Over the last few months I've also generally ignored my only real talent, which is writing and not gaming (of course, my tutoring job lets me do both). This will be great news for the lurkers as long as I am able to survive. To this end I:
—Have written some stuff below which deserves a harsh critique
—Could use an experienced dedlurker to yell at me, tell me whatever below is just wrong, etc.

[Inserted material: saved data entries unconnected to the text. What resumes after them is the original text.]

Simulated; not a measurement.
{"formula": "AlSiCN", "space_group": "P3m1", "property": "Pockels effect", "method": {"name": "r²SCAN perturbation theory for χ⁽²⁾, the Raman tensors, the Born charges and the vibrations at Γ, in a clamped cell at 0 K and at low optical frequency", "program": "The DFT code, with our own scripts for combining those by Veithen, Gonze and Ghosez's formula", "known_error": "In our tests on ten bulk crystals with gaps over 1.5 eV in r²SCAN, a main entry was typically 16% from the measured one and 0.6 to 1.3 times it, but three or four times off against films of AlN and GaN, and other entries were rougher."}, "notes": ["r is in Voigt's notation, with x along a and z along c. Symmetry gives the entries that aren't listed, and all change sign in the inverted crystal.", "Each largest value is over all polarisations of the light and directions of the field. The field's sense, which isn't given, is the one that makes r positive, and its parts' signs follow that.", "A field E changes the refractive index n by −n³rE/2.", "The remaining notes are on the crystal's structure and ground state.", "The gap in r²SCAN is typically 20 to 30% too narrow, by our tests."], "values": {"largest_r_pm_per_V": 1.39, "largest_n3r_pm_per_V": 17.1, "largest_n3r_over_the_permittivity_along_the_field_pm_per_V": 1.66, "of_the_largest_r": {"light_polarised": "along c", "field": "along c", "electrons_part_pm_per_V": 0.22, "ions_part_pm_per_V": 1.17, "clamped_permittivity_along_the_field": 10.3, "vibrations_that_give_most": [{"frequency_cm-1": 703, "part_pm_per_V": 1.0, "kinetic_energy": "41% on Si, 40% on N and 19% on C"}, {"frequency_cm-1": 548, "part_pm_per_V": 0.16, "kinetic_energy": "66% on Al and 24% on Si"}]}, "r_pm_per_V": {"r33": -1.39, "r22": 0.5, "r13": 0.31, "r51": 0.13}, "electrons_parts_pm_per_V": {"r33": -0.22, "r22": 0.53, "r13": -0.26, "r51": -0.26}, "ions_parts_pm_per_V": {"r33": -1.17, "r22": -0.03, "r13": 0.57, "r51": 0.4}, "refractive_indices_for_light_polarised": {"across c": 2.316, "along c": 2.311}}, "structure": {"cell": {"a": 3.091, "c": 5.022}, "sites": [["Al", "1a", 0, 0, 0], ["Si", "1b", "1/3", "2/3", 0.4894], ["C", "1a", 0, 0, 0.6011], ["N", "1b", "1/3", "2/3", 0.1293]], "relaxed_in": "r²SCAN", "starting_structure": "a calculated one from the Materials Project"}, "ground_state": {"method": "r²SCAN", "program": "dft", "energy_above_hull_meV_per_atom": 38, "magnetic_order": "none"}, "notes_on_the_results": {"notes": ["The electrons' response keeps r²SCAN's own gap, which is about 4.2 eV on its k-mesh, though a mesh can miss the band edges. The cell is clamped, as above its acoustic resonances, so the part that a piezoelectric strain adds is left out.", "The product n³r is largest for about the same light and field as r.", "The ratio of n³r to the clamped permittivity along the field is largest for about the same light and field as r."]}, "run_times": {"this_property": ["r²SCAN DFPT Raman tensors and χ⁽²⁾ with their ground state (4 atoms, 75 k-points, 486-point k-mesh for the density and further k-points of its own for the field's response): 21 s on 16 vCPUs (AMD EPYC).", "r²SCAN DFPT Γ-point phonons, permittivity and Born charges with their ground state (4 atoms, 243 k-points, further k-points of its own for the field's response): 14 s on 4 vCPUs (AMD EPYC).", "Together these used 6.5 vCPU-minutes."]}}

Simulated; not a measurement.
{"formula": "DyCdGa", "space_group": "P-62m", "property": "electric field gradients and quadrupole couplings", "method": {"name": "r²SCAN", "program": "our DFT code", "known_error": "In our tests on 74 crystals, 83 quadrupole couplings of various elements lay typically 10% from the measured ones, and within 25% four times in five, though small ones can be far off."}, "notes": ["The gradients are for atoms at rest. Vzz is the tensor's principal value of largest size. A coupling is the size of eQVzz/h, for the isotope's tabulated quadrupole moment Q (Stone, IAEA, INDC(NDS)-0833, 2021). A site's number counts its element's sites in the structure's order.", "In our tests on five metals of lanthanides with 4f in the core, each relaxed in both codes, our DFT code's and VASP's gradients at atoms other than the lanthanide and Pt differed by up to a quarter, and small ones and their asymmetries by more.", "Any hyperfine field from the 4f moments of Dy is left out.", "The remaining notes are on the crystal's structure and ground state.", "Dy is calculated as trivalent, with its 4f electrons held in the core, so their moment and levels are left out. Its PAW file is pslibrary's, regenerated with an added f projector that was set by agreement with VASP."], "caution": "Some of these results are doubtful; see the notes after them.", "structure": {"cell": {"a": 7.196, "c": 4.373}, "sites": [["Dy", "3f", 0.4241, 0, 0], ["Cd", "3g", 0.7511, 0, 0.5], ["Ga", "1a", 0, 0, 0], ["Ga", "2d", "1/3", "2/3", 0.5]], "relaxed_in": "r²SCAN", "starting_structure": "a calculated one from the Materials Project"}, "values": {"sites": {"Dy": {"Vzz_1e21_V_per_m2": null}, "Cd": {"Vzz_1e21_V_per_m2": -3.3, "asymmetry": 0.76}, "Ga1": {"Vzz_1e21_V_per_m2": 1.32, "asymmetry": 0.0, "Vzz_axis": "along c", "isotope": "69Ga", "quadrupole_coupling_size_MHz": 5.47, "highest_NQR_line_MHz": 2.73}, "Ga2": {"Vzz_1e21_V_per_m2": -6.69, "asymmetry": 0.0, "Vzz_axis": "along c", "isotope": "69Ga", "quadrupole_coupling_size_MHz": 27.6, "highest_NQR_line_MHz": 13.8}}}, "ground_state": {"method": "r²SCAN", "program": "our DFT code", "energy_above_hull_meV_per_atom": 0, "magnetic_order_without_4f_moments": "none"}, "notes_on_the_results": {"notes": ["In 10²¹ V/m², Vzz comes out as −11.5 (asymmetry 0.75) at Dy. That isn't given as a value, since the 4f electrons are frozen as a round shell, which leaves out their own gradient.", "By Löwdin's projections, Ga1's p orbital along the axis of Vzz holds 1.14 electrons, and the two across it 1.06 each on average; Ga2's p orbital along the axis of Vzz holds 1.03 electrons, and the two across it 0.99 each on average. These counts move charge from anions to cations, so they compare only between sites with like neighbours, and to about 0.03 electron. In our tests an imbalance of under 0.2 electron followed the gradient poorly.", "At Cd, a coarser mesh of k-points may change the gradient by up to a quarter, or by 0.04 × 10²¹ V/m² where it is small."]}, "run_times": {"this_property": ["Our DFT code, r²SCAN single point with electric field gradients (9 atoms, 2,736 k-points): 31 s on 16 vCPUs (AMD EPYC).", "Our DFT code, r²SCAN single point with electric field gradients (9 atoms, 1,215 k-points): 58 s on 4 vCPUs (AMD EPYC).", "Our DFT code, r²SCAN single point (9 atoms, 539 k-points): 33 s on 4 vCPUs (AMD EPYC).", "Together these used 14 vCPU-minutes."]}}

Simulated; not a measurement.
{"series": "Adsorption of ammonia and the primary amines, RNH2, on Ir(111), with a quarter layer of O in fcc hollows (2×2)", "what_changes": "the group R", "about": "These values are gathered from the members' own records, and the series may have further members that aren't given here. A pair of members is compared in the methods that have both. The methods disagree on it if two put it in opposite orders, each by more than any stated margin, and it's otherwise too close to tell if one is within that margin. Signs are counted likewise. A percentage is null where the mean size is within the margin. Agreement between methods doesn't show that they're right.", "quantities": [{"quantity": "adsorption energy, in eV", "methods_and_checks": ["Plane-wave PAW DFT, with one adsorbate in a periodic slab's cell. A learned potential proposed the poses, r²SCAN+rVV10 relaxed the best, and the other functionals took its lowest structure, which they relaxed again on metals and left as it was elsewhere, so another form may be lower in them. Each value is for the lowest structure found in which the adsorbate stays whole, counted from the clean slab and the free adsorbate, and is negative for binding. A member that reacted in every start has no such value, and is missing. Reactions weren't searched for and no barrier was calculated, so a member with no remark on a lower product may be only metastable too. Members can also differ in their cell, as each one's coverage shows, and unlike surfaces in their slab's thickness and in how fully they're ended."], "members": [{"member": "NH3", "note": "1.0 per nm²; N bonded to the surface's Ir at 2.13 Å; its class is unchecked against measurements", "r²SCAN+rVV10": -1.74, "rev-vdW-DF2": -1.57, "vdW-DF2": -1.16, "RPBE": -0.97}, {"member": "MeNH2", "note": "1.0 per nm²; N bonded to the surface's Ir at 2.15 Å, hydrogen-bonded; its class is unchecked against measurements", "r²SCAN+rVV10": -1.92, "rev-vdW-DF2": -1.72, "vdW-DF2": -1.31, "RPBE": -0.91}, {"member": "EtNH2", "note": "1.0 per nm²; N bonded to the surface's Ir at 2.14 Å, hydrogen-bonded; its class is unchecked against measurements", "r²SCAN+rVV10": -1.98, "rev-vdW-DF2": -1.77, "vdW-DF2": -1.35}, {"member": "tBuNH2", "note": "1.0 per nm²; N bonded to the surface's Ir at 2.18 Å, hydrogen-bonded; its class is unchecked against measurements", "r²SCAN+rVV10": -1.9, "rev-vdW-DF2": -1.66, "vdW-DF2": -1.25}, {"member": "aniline", "note": "1.0 per nm²; C bonded to the surface's Ir at 2.13 Å, with 2 Ir–O bonds of the slab opened; its class is unchecked against measurements", "r²SCAN+rVV10": -2.12, "rev-vdW-DF2": -1.77, "vdW-DF2": -0.11}], "agreement": {"margin": 0.05, "all methods": {"on_each_member's_sign": {"agree": 5, "disagree": 0}, "on_each_pair's_order": {"agree": 3, "disagree": 5, "too_close_to_tell": 2}}, "rev-vdW-DF2 against r²SCAN+rVV10": {"on_each_member's_sign": {"agree": 5, "disagree": 0}, "on_each_pair's_order": {"agree": 6, "disagree": 0, "too_close_to_tell": 4}, "mean_difference": 0.234, "mean_absolute_difference_as_percent_of_the_mean_size": 12.1, "mean_absolute_difference_in_changes_between_members_as_percent_of_their_mean_size": 47.6}, "vdW-DF2 against r²SCAN+rVV10": {"on_each_member's_sign": {"agree": 5, "disagree": 0}, "on_each_pair's_order": {"agree": 4, "disagree": 4, "too_close_to_tell": 2}, "mean_difference": 0.896, "mean_absolute_difference_as_percent_of_the_mean_size": 46.4, "mean_absolute_difference_in_changes_between_members_as_percent_of_their_mean_size": 345.2}, "RPBE against r²SCAN+rVV10": {"on_each_member's_sign": {"agree": 2, "disagree": 0}, "on_each_pair's_order": {"agree": 0, "disagree": 1}, "mean_difference": 0.89, "mean_absolute_difference_as_percent_of_the_mean_size": 48.6, "mean_absolute_difference_in_changes_between_members_as_percent_of_their_mean_size": 133.3}}}]}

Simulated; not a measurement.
{"formula": "GdHCl2", "space_group": "P6_3/mmc", "property": "magnetic ground state among collinear orders", "method": {"name": "r²SCAN+rVV10", "program": "dft", "known_error": "On compounds whose moments are Gd's in our tests, it told rightly whether a magnet has a net moment or is an antiferromagnet in 74 of 88, and gave a net moment to 14 of the 68 antiferromagnets. Its competing phases and elements may have used any of our builds. Put on one zero, their energies agreed within 0.13 meV per atom in nine of ten, but about one magnetic run in fifty ended in another state."}, "notes": ["The moments are spins alone, and a site's is that within a sphere whose radius is about 0.4 of its atom's shortest bond.", "The gap of a halide in r²SCAN+rVV10 is typically 25 to 35% too narrow, by our tests.", "The nearest spins form triangles, whose three spins can't all be opposed. So a non-collinear order, which this search leaves out, may be lower."], "caution": "Some of these results are doubtful; see the notes after them.", "values": {"magnetic_order": "antiferromagnetic", "kind_of_order_is_decided_in_this_method": true, "net_moment_μB_per_formula_unit": 0.0, "site_moments_μB": {"Gd": [6.83, -6.83]}, "list_of_orders": [{"order": "the ground state's order (spins opposed in 2/3 of the Gd–Gd pairs at 3.78 Å, none at 6.46 Å and 2/3 at 6.55 Å)", "energy_meV_per_magnetic_atom": -3.6}, {"order": "spins opposed in 2/3 of the Gd–Gd pairs at 3.78 Å, half at 6.46 Å and 2/3 at 6.55 Å", "energy_meV_per_magnetic_atom": -3.6}, {"order": "spins opposed in 2/3 of the Gd–Gd pairs at 3.78 Å, all at 6.46 Å and 1/3 at 6.55 Å", "energy_meV_per_magnetic_atom": -3.6}, {"order": "spins opposed in 2/3 of the Gd–Gd pairs at 3.78 Å, all at 6.46 Å and 2/3 at 6.55 Å", "energy_meV_per_magnetic_atom": -3.6}, {"order": "parallel spins", "energy_meV_per_magnetic_atom": 0}]}, "structure": {"cell": {"a": 3.782, "c": 12.927}, "sites": [["Gd", "2b", 0, 0, 0.25], ["H", "2c", "1/3", "2/3", 0.25], ["Cl", "4f", "1/3", "2/3", 0.6139]], "relaxed_in": "r²SCAN+rVV10", "starting_structure": "a calculated one from the Open Quantum Materials Database"}, "ground_state": {"method": "r²SCAN+rVV10", "program": "dft", "energy_above_hull_meV_per_atom": 0}, "notes_on_the_results": {"notes": ["By their coarse meshes of k-points, the list's energies can be several meV off.", "Spins are opposed in 2/3 of the Gd–Gd pairs at 3.78 Å. The spins form alternating (100) layers, 3.3 Å apart.", "This is the lowest state found from eight collinear starts. The list's distances and energies, per Gd, are from rougher runs with fewer k-points, on the structure relaxed from parallel spins. With the full k-points, and relaxed only where that promised a gain, this state lies 3.6 meV per Gd below parallel spins. Relaxing this order promised next to no gain, so its structure is the one to which the parallel start relaxed. The list leaves out further states, from −3.6 up."]}}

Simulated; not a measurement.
{"formula": "Zn2(SeO4)(TeO3)", "space_group": "P2_1", "property": "band gap", "method": {"name": "HSE06, without phonons or spin–orbit coupling, but for the values that name the coupling", "program": "dft"}, "notes": ["The change that spin–orbit coupling makes to the gap is from HSE06 made self-consistent with it.", "Coordinates of k are in the reciprocal axes of the conventional cell."], "values": {"band_gap_eV": 5.27, "gap_type": "indirect", "valence_top_at": "zone-boundary point k = (0, 0, 0.5)", "conduction_bottom_at": "Γ", "least_direct_gap_eV": 5.4, "least_direct_gap_at": "zone-boundary point k = (0.5, 0, 0)", "band_gap_with_spin_orbit_eV": 5.26, "least_direct_gap_with_spin_orbit_eV": 5.38}, "structure": {"cell": {"a": 5.189, "b": 8.184, "c": 7.206, "beta": 101.9}, "sites": [["Zn", "2a", 0.0084, 0, 0.2441], ["Zn", "2a", 0.4587, 0.1928, 0.0202], ["Te", "2a", 0.0083, 0.9157, 0.8284], ["Se", "2a", 0.4568, 0.2977, 0.5766], ["O", "2a", 0.1806, 0.7109, 0.8498], ["O", "2a", 0.2142, 0.3762, 1.0005], ["O", "2a", 0.2378, 0.8493, 0.4312], ["O", "2a", 0.2478, 1.0015, 0.0438], ["O", "2a", 0.2902, 0.4601, 0.616], ["O", "2a", 0.31, 0.2241, 0.3665], ["O", "2a", 0.4605, 0.1536, 0.7381]], "relaxed_in": "r²SCAN", "starting_structure": "a calculated one from the Open Quantum Materials Database"}, "ground_state": {"method": "r²SCAN", "program": "dft", "energy_above_hull_meV_per_atom": 38, "band_gap_eV": 4.06, "band_gap_with_spin_orbit_eV": 4.05, "magnetic_order": "none"}, "notes_on_the_results": {"on_the_method": {"known_error": "In our tests on crystals other than halides to which it gave 4 to 6 eV, HSE06 missed 14 measured band gaps by 0.4 eV on average, nearly always too narrow, and 28 edges of absorption by as much, either way."}}, "run_times": {"this_property": ["HSE06 single point with band energies, 2 runs (22 atoms): 31 s (12 k-points, bands at 2 k-points) and 60 s (20 k-points, bands at 8 k-points) on 16 vCPUs (AMD EPYC).", "HSE06+SOC single point with band energies (22 atoms, 12 k-points, bands at 2 k-points): 2.5 min on 32 vCPUs (AMD EPYC).", "Together these used 1.7 vCPU-hours."]}}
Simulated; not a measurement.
{"formula": "Pd2HfAl", "space_group": "Fm-3m", "property": "relaxed structure and ground state", "method": {"name": "PBEsol", "program": "VASP 6.6.1", "in_general": "The crystal is relaxed with density functional theory in VASP, a plane-wave PAW code, using PBEsol, a GGA functional, with spin. DFT starts from a learned potential's guess (PET-MAD or PET-OMat) where that lies near the starting structure, and from the starting structure too where the guess goes far. A few collinear magnetic orders are tried wherever a moment survives, and the relaxation keeps the starting symmetry unless such an order lowers it. All this is at 0 K, for perfectly ordered crystals, without zero-point energy, spin–orbit coupling, a Hubbard U or long-range dispersion forces. VASP gives the energies, forces and stresses, and our own optimiser moves the atoms and the cell, with the stress corrected for the finite cutoff."}, "values": {"volume_Å3_per_atom": 16.01, "density_g_per_cm3": 10.85, "formation_energy_eV_per_atom": -0.84, "band_gap_eV": 0.0, "magnetic_order": "none"}, "structure": {"cell": {"a": 6.351}, "sites": [["Pd", "8c", 0.25, 0.25, 0.25], ["Hf", "4a", 0, 0, 0], ["Al", "4b", 0.5, 0.5, 0.5]], "relaxed_in": "PBEsol", "starting_structure": "a calculated one from the Materials Project", "before_relaxation": {"space_group": "Fm-3m", "cell": {"a": 6.379}, "sites": [["Pd", "8c", 0.25, 0.25, 0.25], ["Hf", "4a", 0, 0, 0], ["Al", "4b", 0.5, 0.5, 0.5]]}}, "notes_on_the_results": {"notes": ["Relaxed Pd₂HfAl: space group Fm-3m, 4 atoms in the primitive cell, 16.01 Å³ per atom, 10.85 g/cm³", "Neighbours: Pd has 4 Al at 2.75 Å, 4 Hf at 2.75 Å and 6 Pd at 3.18 Å. Hf has 8 Pd at 2.75 Å and 6 Al at 3.18 Å. Al has 8 Pd at 2.75 Å and 6 Hf at 3.18 Å.", "Formation energy: −0.840 eV per atom, from fcc Pd (space group Fm-3m, ferromagnetic in PBEsol, unlike the real metal), hcp Hf (space group P6_3/mmc) and fcc Al (space group Fm-3m).", "Magnetism: no moments. No lower state came from starting with parallel spins.", "Band gap (PBEsol): none, so it is a metal. The density of states at the Fermi level, averaged over about 0.1 eV, is 0.58 per eV per atom."]}, "run_times": {"this_calculation": ["VASP, PBEsol single point, 3 runs (4 atoms, light settings): from 10 s (7×7×7 k-mesh) to 19 s (4×4×4 k-mesh, spin-polarised) on 16 vCPUs, summing to 46 s.", "The learned potential PET-OMat, finite-difference Hessian to precondition DFT's relaxation, 2 runs (4 atoms): 7 s each on 4 vCPUs (Intel Xeon).", "VASP, PBEsol relaxation, 2 runs (4 atoms, 3 steps): 28 s (7×7×7 k-mesh) and 70 s (12×12×12 k-mesh) on 16 vCPUs (Intel Xeon).", "VASP, PBEsol single point with band energies (4 atoms, 9×9×9 k-mesh, bands at 72 k-points): 65 s on 16 vCPUs (Intel Xeon).", "Together these used 57 vCPU-minutes."]}}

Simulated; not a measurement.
{"formula": "Co4PdPt4", "space_group": "I4/mmm", "property": "plasma frequency and Fermi velocity", "method": {"name": "r²SCAN", "program": "The DFT code and BoltzTraP2 26.3.1", "known_error": "In our tests on 28 metals, its plasma frequencies missed the measured ones by 13% in the median and were mostly too high, most of all in the magnets Fe and FeSn, at 1.7 and 2.6 times the measured."}, "notes": ["BoltzTraP2 interpolated the bands from 430 irreducible k-points. The sums over the Fermi surface are at 300 K, without spin–orbit coupling. The plasma frequency is Drude's, unscreened. All electrons are taken to have one mean free path λ, which isn't calculated. Correlations that make electrons heavier are left out.", "These are the figures of the magnetic order that is given, and can change much with that order.", "The remaining notes are on the crystal's structure and ground state.", "r²SCAN puts the magnetic metals Cr, Fe and Co too low in energy beside many of their compounds, so one that has been made can seem unstable, most of all where that element is among its competing phases.", "r²SCAN can give a metal moments that are too large, or that the real one lacks, and can choose the wrong order."], "structure": {"cell": {"a": 7.971, "c": 3.82}, "sites": [["Co", "8i", 0.3522, 0, 0], ["Pd", "2a", 0, 0, 0], ["Pt", "8h", 0.3297, 0.3297, 0]], "relaxed_in": "r²SCAN", "starting_structure": "a calculated one from the Alexandria database"}, "values": {"plasma_frequency_eV": 5.46, "rms_fermi_velocity_1e5_m_per_s": 4.63, "resistivity_times_mean_free_path_1e-16_ohm_m2": 9.4, "lowest_plasma_frequency_eV": 5.28, "highest_plasma_frequency_eV": 5.8, "resistivity_times_mean_free_path_along_best_axis_1e-16_ohm_m2": 7.91, "resistivity_times_mean_free_path_along_worst_axis_1e-16_ohm_m2": 10.4, "spin_polarisation_of_current_percent": 55}, "ground_state": {"method": "r²SCAN", "program": "dft", "energy_above_hull_meV_per_atom": 56, "magnetic_order": "ferromagnetic"}, "notes_on_the_results": {"notes": ["The plasma frequency is 5.28 eV in the ab plane and 5.80 along c, with a root mean square of 5.46.", "The resistivity times λ is 10.4 × 10⁻¹⁶ Ω m² in the ab plane and 7.91 along c, with a harmonic mean of 9.40.", "The mean plasma frequency is 4.81 eV for the majority spin and 2.58 eV for the minority spin, which add in squares. In these sums the two spins have 0.22 and 0.50 states per eV and atom, with root-mean-square velocities of 7.36 and 2.63 × 10⁵ m/s. With one relaxation time, the current's spin polarisation is 55%, in favour of the majority spin."]}, "run_times": {"this_property": ["r²SCAN single point with band energies, 5 runs (9 atoms, 1,296 k-points, spin-polarised): from 13 s (bands at 78 k-points) to 53 s (bands at 430 k-points) on 16 vCPUs, summing to 2.4 min.", "BoltzTraP2, band interpolation and Boltzmann transport, 3 runs (9 atoms): from 30 s (17 bands, 430 irreducible k-points) to 35 s (16 bands, 78 irreducible k-points) on 4 vCPUs (AMD EPYC), summing to 96 s.", "Together these used 45 vCPU-minutes."]}}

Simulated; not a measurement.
{"formula": "RhV2S4", "space_group": "C2/m", "property": "electric field gradients and quadrupole couplings", "method": {"name": "r²SCAN", "program": "dft", "known_error": "In our tests on 74 crystals, none a known magnet or with a U, 83 quadrupole couplings lay typically 10% from the measured ones, but small ones can be far off, and in four salts with nearly degenerate d orbitals Fe's Mössbauer splittings were mostly 1.6 to 3 times too large."}, "notes": ["The gradients are for atoms at rest. Vzz is the tensor's principal value of largest size. A coupling is the size of eQVzz/h, for the isotope's tabulated quadrupole moment Q (Stone, IAEA, INDC(NDS)-0833, 2021). A site's number counts its element's sites in the structure's order.", "The gradients are those of the magnetic state, whose order, uneven filling of the orbitals or slight distortion can give a site a gradient or an asymmetry that the structure's symmetry forbids. Where it makes a site's atoms differ, the largest is given. An NQR line leaves out the hyperfine field of that order, which would split it.", "The remaining notes are on the crystal's structure and ground state.", "Without a U, r²SCAN can turn an insulating sulfide or selenide with moments into a metal, as r²SCAN did GaV₄S₈ in our tests, though most such metals had no gap in HSE06 either.", "r²SCAN can give a metal moments that are too large, or that the real one lacks, and can choose the wrong order."], "caution": "Some of these results are doubtful; see the notes after them.", "structure": {"cell": {"a": 12.299, "b": 3.403, "c": 5.955, "beta": 115.83}, "sites": [["Rh", "2a", 0, 0, 0], ["V", "4i", 0.2628, 0, 0.3006], ["S", "4i", 0.113, 0, 0.4448], ["S", "4i", 0.3643, 0, 0.0212]], "relaxed_in": "r²SCAN", "starting_structure": "a calculated one, made by putting other elements into a structure from the Materials Project or the Crystallography Open Database and relaxing it with the learned potential PET-OMat"}, "values": {"sites": {"Rh": {"Vzz_1e21_V_per_m2": 4.24, "asymmetry": 0.61}, "V": {"Vzz_1e21_V_per_m2": 2.12, "asymmetry": 0.55, "Vzz_axis": "towards a neighbouring S", "isotope": "51V", "quadrupole_coupling_size_MHz": 2.67, "highest_NQR_line_MHz": 0.553}, "S1": {"Vzz_1e21_V_per_m2": 5.54, "asymmetry": 0.19, "isotope": "33S", "quadrupole_coupling_size_MHz": 9.29, "highest_NQR_line_MHz": 4.67}, "S2": {"Vzz_1e21_V_per_m2": -6.91, "asymmetry": 0.17, "isotope": "33S", "quadrupole_coupling_size_MHz": 11.6, "highest_NQR_line_MHz": 5.83}}}, "ground_state": {"method": "r²SCAN", "program": "dft", "energy_above_hull_meV_per_atom": 43, "magnetic_order": "antiferromagnetic"}, "notes_on_the_results": {"notes": ["By Löwdin's projections, V's d orbitals hold 3.80 electrons, and dxy + dx²−y² − (dxz + dyz)/2 − dz² is +0.12, with z along the axis of Vzz. These counts move charge from anions to cations, so they compare only between sites with like neighbours, and to about 0.03 electron. A positive imbalance makes Vzz more positive, but uneven p orbitals, which aren't counted, often outweigh it.", "At Rh, S1 and S2, a coarser mesh of k-points may change the gradient by up to a quarter, or by 0.04 × 10²¹ V/m² where it is small.", "The remaining notes are on the crystal's structure and ground state.", "A non-collinear magnetic order, of which none was calculated, is likely to be lower.", "In its magnetic order, a distortion strains the crystal by up to 0.2% and shifts atoms by up to 0.02 Å, which is averaged out in the structure that is given."]}, "run_times": {"this_property": ["r²SCAN single point with electric field gradients, 2 runs (14 atoms, spin-polarised): 62 s (448 k-points) and 92 s (900 k-points) on 16 vCPUs (AMD EPYC).", "r²SCAN single point (14 atoms, 448 k-points, spin-polarised): 87 s on 16 vCPUs (AMD EPYC).", "Together these used 64 vCPU-minutes."]}}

OK, dope. Here's where I'm at with the picks: since my entire experience consists of playing Deity base BTS I started by doing a few trial runs using the PB25 and PB34 maps. The main objective of the early game seems to be just getting improved tiles and a granary up at each city, allowing for exponential (quadratic?) growth (I guess this is what a "snowball" is—if we're Napoleon we can pasture the pigs? Whatever.) We can expand pretty aggressively compared to Deity because maintenance costs are much, much lower, but we do run into two constraints that are less of a thing in SP:
—Other people will kill us
—Happy cap
The happy cap in particular is tough to deal with because we do want to whip pretty hard but there's no tech trading and a number of the resources require AH, which is awkward to get when we're focusing on researching every economic tech ourselves / popping borders / hooking up copper / not dying / what have you. In particular this makes IMP and EXP harder to leverage, since the extra food doesn't trigger the production boni and also means we're supposed to whip more frequently to do so. Possible solutions include playing Charismatic, which seems really bad, or playing the Aztecs, which seems really good (and synergizes with the tripping-balls theme). In no particular order here are my thoughts on traits:
FIN—Nah, I'm not materialistic enough
CRE—I'm playing this game instead of writing a screenplay or reading some novels, so nah
CHM—I'm an awkward White guy, not happening
SPI—In Seattle only Russell Wilson believes in God; the rest of us just believe in Russell Wilson. I also have a lot of trouble conceptualizing hallucinogens as anything other than a deeply subjective and atheistic experience. All these hang-ups aside I don't think I'd be able to play this like not a tard
IMP—Bleh. Goes well with ORG though, and since we have the second pick we could burn it on JC and have him be good with whatever Civ we get with the penultimate one
EXP—Like IMP but usually worth a couple time walks (2-hammer plant) at the beginning, less prone to maintenance issues in the early-midgame, and more snowbally in the midgame due to hella cheap buildings. I'm into it
PRO—Highly contingent on how quickly we can find luxes to power up the granaries. Maybe, probably not
AGG—Is this trait as awesome as it looks, or as terrible as the stats indicate? Multiplicative 25 percent maintenance reduction is a bit of an anti-synergy with ORG. Good leaders (Shaka, Hammurabi) tend to go early, meaning we'd have trouble getting the crucial civ (Zulu?) on the wheel. Even though it's dope for the self-roleplay, I'm probably not playing this, but I might just be wrong
PHI—Everyone says this is a stronger SP trait, and that it's better with six-city empires than sixty, but that doesn't make any sense to me, since higher pop = more specialists with proportionately less investment, much doper GAs, and equally sweet bulbs. Decent for self-roleplay. I'd give it a try
IND—If we pick a civ at the beginning we can pick an IND leader at the end if nobody else did!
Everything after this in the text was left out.